I am afraid. About the future. For myself, and my country. But the events of the past week have offered an excellent reminder. I see things clearly. I understand what I am seeing. I don’t need to second guess myself. I don’t need to doubt myself. And I don’t have to wonder if I am making the wrong choices.

Over the past several months, I have sometimes wondered if I was overreacting in regards to certain relationships, relationships I needed to step back from. I wondered if I should put differences aside. But whenever I really thought about it, thought about letting go of certain personal moral standards, I would cry. Not just cry. Sob. To the point where my husband would get upset. (He is already really bad at dealing with my crying in general – I cry a lot –  and this was serious toddler-level ugly crying.) 

But now I am clear that those tears were helping me. Those were emotions that were reminding me how to honor myself; they were saving me, protecting me, taking care of me. And I could really see and experience and understand them because my food is under control, my addiction is arrested, and my head is clear. 

I don’t know how to move forward from here. But I guess the point is that that is fine. I have done right by myself until now. I will continue to do right by myself as we go along. Because I have my addiction under control, my head is clear, and my commitment to myself, my honor, and my integrity are in tact because I keep my sugar addiction on a tight leash.

I don’t think any of us really knows how to go on right now. The dust hasn’t even settled yet. But when it does, I want to be clear headed and confident. And I do that by keeping my food boundaries and staying well away from my drug foods.

15 years. Still grateful. Still angry.

Yesterday was the 15 year anniversary of having boundaries around my eating. Every day. No cheat days. No extra bites. No special exemptions for birthdays or holidays. 

To this day I am grateful for the solution I found to my eating problem. 

When I started this blog, it was about my weight. And I still really love living in a smaller body. I posted some pictures on social media yesterday. 3 from when I was a teenager, and 3 from this year. And it is strange to look at that body that I lived in for so long. It is easy to forget now what a prison that body was for me.

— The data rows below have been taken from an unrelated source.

S -1.441 -6.168 -9.745
S -10.619 -3.811 -9.645
S -7.52 -1.176 -9.65
Rb -7.337 -8.478 -7.713
Rb -10.793 -6.513 -7.722
Rb -1.286 -3.603 -7.616
Rb -4.764 -1.396 -7.616
S -4.552 -8.882 -5.34
S -1.494 -6.112 -5.342
S -10.603 -3.896 -5.332
S -7.534 -1.102 -5.333
S -10.647 -8.529 -4.965
S -7.489 -6.464 -4.962
S -4.602 -3.515 -4.94
S -1.443 -1.483 -4.94
Sn -3.023 -7.496 -4.162
Sn -9.069 -2.499 -4.17
Zn -6.043 -8.108 -3.784
Zn -0.001 -6.885 -3.788
Zn -6.052 -4.992 -3.77
Zn -12.086 -3.128 -3.758
Zn -6.051 -1.869 -3.758
Zn -12.083 -0.006 -3.771
Sn -9.069 -7.497 -3.399
Sn -3.023 -2.498 -3.354
S -1.44 -8.53 -2.603
S -4.604 -6.463 -2.6
S -7.495 -3.525 -2.588
S -10.642 -1.473 -2.587
S -7.535 -8.892 -2.237
S -10.603 -6.101 -2.239
S -1.485 -3.905 -2.198
S -4.56 -1.091 -2.199

Zn in place of one Sn atom (Rb8S32Sn7Zn13, charge -1, atomic moments summing to 0.6 μB), relaxed in r2SCAN:
60
Lattice="0 -9.9954 0 -12.0917 0 0 0 0 -15.0525" pbc="T T T"
Rb -4.901 -8.482 -14.966
Rb -1.146 -6.513 -14.969
Rb -10.781 -3.61 -14.999
Rb -7.357 -1.39 -15
S -1.489 -3.886 -12.883
S -4.565 -1.12 -12.884
S -7.595 -8.845 -12.799
S -10.551 -6.147 -12.796
S -1.459 -8.583 -12.461
S -4.596 -6.409 -12.458
S -7.491 -3.515 -12.48
S -10.655 -1.485 -12.478
Sn -3.027 -2.503 -11.713
Zn -9.075 -7.5 -11.617
Zn -0.008 -3.121 -11.307
Zn -6.047 -1.879 -11.306
Zn -12.048 -9.979 -11.216
Zn -6.173 -8.024 -11.236
Zn -11.974 -6.971 -11.236
Zn -6.106 -5.018 -11.214
Sn -3.026 -7.496 -10.929
Sn -9.072 -2.497 -10.918
S -10.61 -8.58 -10.11
S -7.541 -6.42 -10.108
S -4.593 -3.513 -10.125
S -1.465 -1.489 -10.122
S -4.585 -8.863 -9.756
S -1.468 -6.131 -9.755
S -10.609 -3.883 -9.741
S -7.536 -1.109 -9.741
Rb -7.303 -8.482 -7.629
Rb -10.832 -6.511 -7.634
Rb -1.256 -3.569 -7.579
Rb -4.793 -1.431 -7.581
S -4.56 -8.88 -5.345
S -1.484 -6.115 -5.345
S -10.604 -3.896 -5.337
S -7.532 -1.105 -5.338
S -10.641 -8.528 -4.946
S -7.494 -6.465 -4.943
S -4.598 -3.52 -4.936
S -1.446 -1.479 -4.935
Sn -3.022 -7.497 -4.172
Sn -9.068 -2.499 -4.175
Zn -6.041 -8.106 -3.775
Zn -0.001 -6.889 -3.777
Zn -6.047 -4.994 -3.765
Zn -12.088 -3.125 -3.762
Zn -6.048 -1.873 -3.763
Zn -12.086 -0.005 -3.766
Sn -9.068 -7.498 -3.376
Sn -3.023 -2.499 -3.35
S -1.448 -8.53 -2.601
S -4.595 -6.465 -2.598
S -7.497 -3.527 -2.592
S -10.638 -1.472 -2.591
S -7.527 -8.887 -2.213
S -10.608 -6.108 -2.214
S -1.482 -3.903 -2.196
S -4.563 -1.094 -2.196

Sn in place of one S atom (Rb8S31Sn9Zn12, charge -2), loosely relaxed in r2SCAN:
60
Lattice="0 -9.9954 0 -12.0917 0 0 0 0 -15.0525" pbc="T T T"
Rb -7.316 -1.393 -14.984
Rb -4.609 -8.596 -14.859
Rb -10.131 -3.929 -14.684
S -7.433 -8.878 -12.89
S -10.664 -6.572 -12.863
S -4.647 -1.379 -12.942
S -1.597 -4.162 -12.78
S -11.035 -1.444 -12.763
S -1.881 -8.552 -12.69
S -4.788 -6.217 -12.517
S -7.854 -3.208 -12.277
Sn -3.21 -2.796 -11.686
Sn -9.186 -7.932 -11.484
Zn -0.386 -0.044 -11.474
Zn -0.093 -7.434 -11.401
Zn -0.065 -3.09 -11.432
Zn -6.12 -7.915 -11.298
Zn -6.432 -4.79 -11.287
Zn -6.201 -1.818 -11.306
Sn -3.143 -7.254 -11.017
Sn -9.482 -1.669 -10.596
S -1.727 -1.566 -10.216
S -7.629 -6.427 -10.138
S -4.735 -3.693 -10.028
S -4.589 -8.675 -9.78
S -1.342 -6.359 -9.762
S -10.687 -3.661 -9.79
Sn -10.76 -9.26 -9.509
S -7.273 -1.098 -9.485
Rb -4.41 -1.316 -7.753
Rb -10.003 -6.037 -7.714
Rb -1.203 -3.69 -7.723
Rb -7.129 -8.498 -7.562
S -4.495 -8.856 -5.327
S -1.442 -6.065 -5.341
S -10.546 -3.853 -5.303
S -7.501 -1.076 -5.314
S -10.574 -8.484 -4.99
S -4.572 -3.474 -4.97
S -1.38 -1.479 -4.993
S -7.429 -6.426 -4.933
Sn -2.958 -7.458 -4.169
Sn -9.026 -2.451 -4.128
Zn -5.969 -8.079 -3.751
Zn -12.019 -6.871 -3.831
Zn -5.978 -4.949 -3.759
Zn -6 -1.832 -3.772
Zn -12.012 0.001 -3.823
Zn -12.046 -3.105 -3.741
Sn -9.016 -7.495 -3.386
Sn -2.973 -2.465 -3.403
S -1.374 -8.528 -2.639
S -4.538 -6.44 -2.586
S -7.438 -3.501 -2.569
S -10.618 -1.459 -2.559
S -7.464 -8.849 -2.198
S -10.551 -6.075 -2.247
S -1.465 -3.848 -2.202
S -4.501 -1.062 -2.226
Rb -1.098 -6.431 -0.036

Sn in place of one S atom (Rb8S31Sn9Zn12, charge -1, atomic moments summing to 0.5 μB), loosely relaxed in r2SCAN:
60
Lattice="0 -9.9954 0 -12.0917 0 0 0 0 -15.0525" pbc="T T T"
Rb -7.265 -1.494 -14.987
Rb -10.72 -3.553 -14.938
Rb -4.689 -8.593 -14.794
S -10.649 -6.31 -12.973
S -7.549 -8.925 -12.878
S -4.597 -1.57 -12.894
S -11.277 -1.23 -12.772
S -1.485 -4.245 -12.727
S -1.869 -8.256 -12.609
S -4.896 -6.212 -12.414
S -7.891 -3.169 -12.171
Zn -0.464 -6.262 -11.766
Sn -9.38 -7.885 -11.624
Sn -3.255 -3.017 -11.563
Zn -0.743 -0.002 -11.622
Zn -0.021 -2.907 -11.378
Zn -6.267 -7.968 -11.264
Zn -6.526 -4.847 -11.154
Zn -6.154 -1.814 -11.234
Sn -3.268 -7.228 -10.863
Sn -9.259 -1.837 -10.444
S -1.823 -1.6 -10.216
S -7.816 -6.517 -10.124
S -4.746 -3.876 -9.88
Sn -10.851 -9.498 -9.782
S -4.689 -8.779 -9.794
S -10.725 -3.708 -9.757
S -1.411 -6.296 -9.672
S -7.129 -1.25 -9.296
Rb -10.316 -6.258 -7.724
Rb -1.177 -3.626 -7.621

It was hard to move in that body. Hard to be mobile. Hard to get to where I needed to go. It was a cumbersome, uncomfortable vehicle. 

But more than that, it was a humiliating vehicle. And that is something that is still hard for me. Because I am still angry at the ways I was treated. I am still angry at the things people said to me. Family and friends. Strangers and acquaintances. And that was not about me and my food issues. That was about society and the issues of our culture.

I am so happy and grateful and filled with peace, because I got my eating and my sugar addiction under control. I have no interest in or intention of changing my food. I am happy to never have another bite of cake again. I mean that. Really and truly happy about it. 

But I don’t do it for anyone but myself. And I am still sad and angry that society told people, and me, that for the first 28 years of my life I was unlikable, detestable, shameful, pathetic, contemptible, unqualified for respect and unworthy of love.

I understand if you are impressed by my having lost weight. I can see how it can look impressive. But I will tell you what is really impressive. That I was able to honor myself and my body, even when people were telling me that that body meant I was grotesque and disgusting. That I was able to love myself enough to honor myself when the general consensus seemed to be that I was broken and wrong.

If you love a fat person, maybe just love them. Exactly as they are. Even if they can’t or won’t do whatever things you think they should do to be healthy or happy or whatever it is you think they should be. 

So on this 15th anniversary of me doing this crazy thing that resulted in long-term weight loss, I am going to tell you that the weight is not the actually answer. It never was. The answer is in honoring myself. Bodily, emotionally, and spiritually. The answer is that food was killing me and now it’s not. The answer is that if it’s your body, it’s *your* answer to find. And if it is not your body, the answer is to love the person in front of you. Not who you have decided they should be.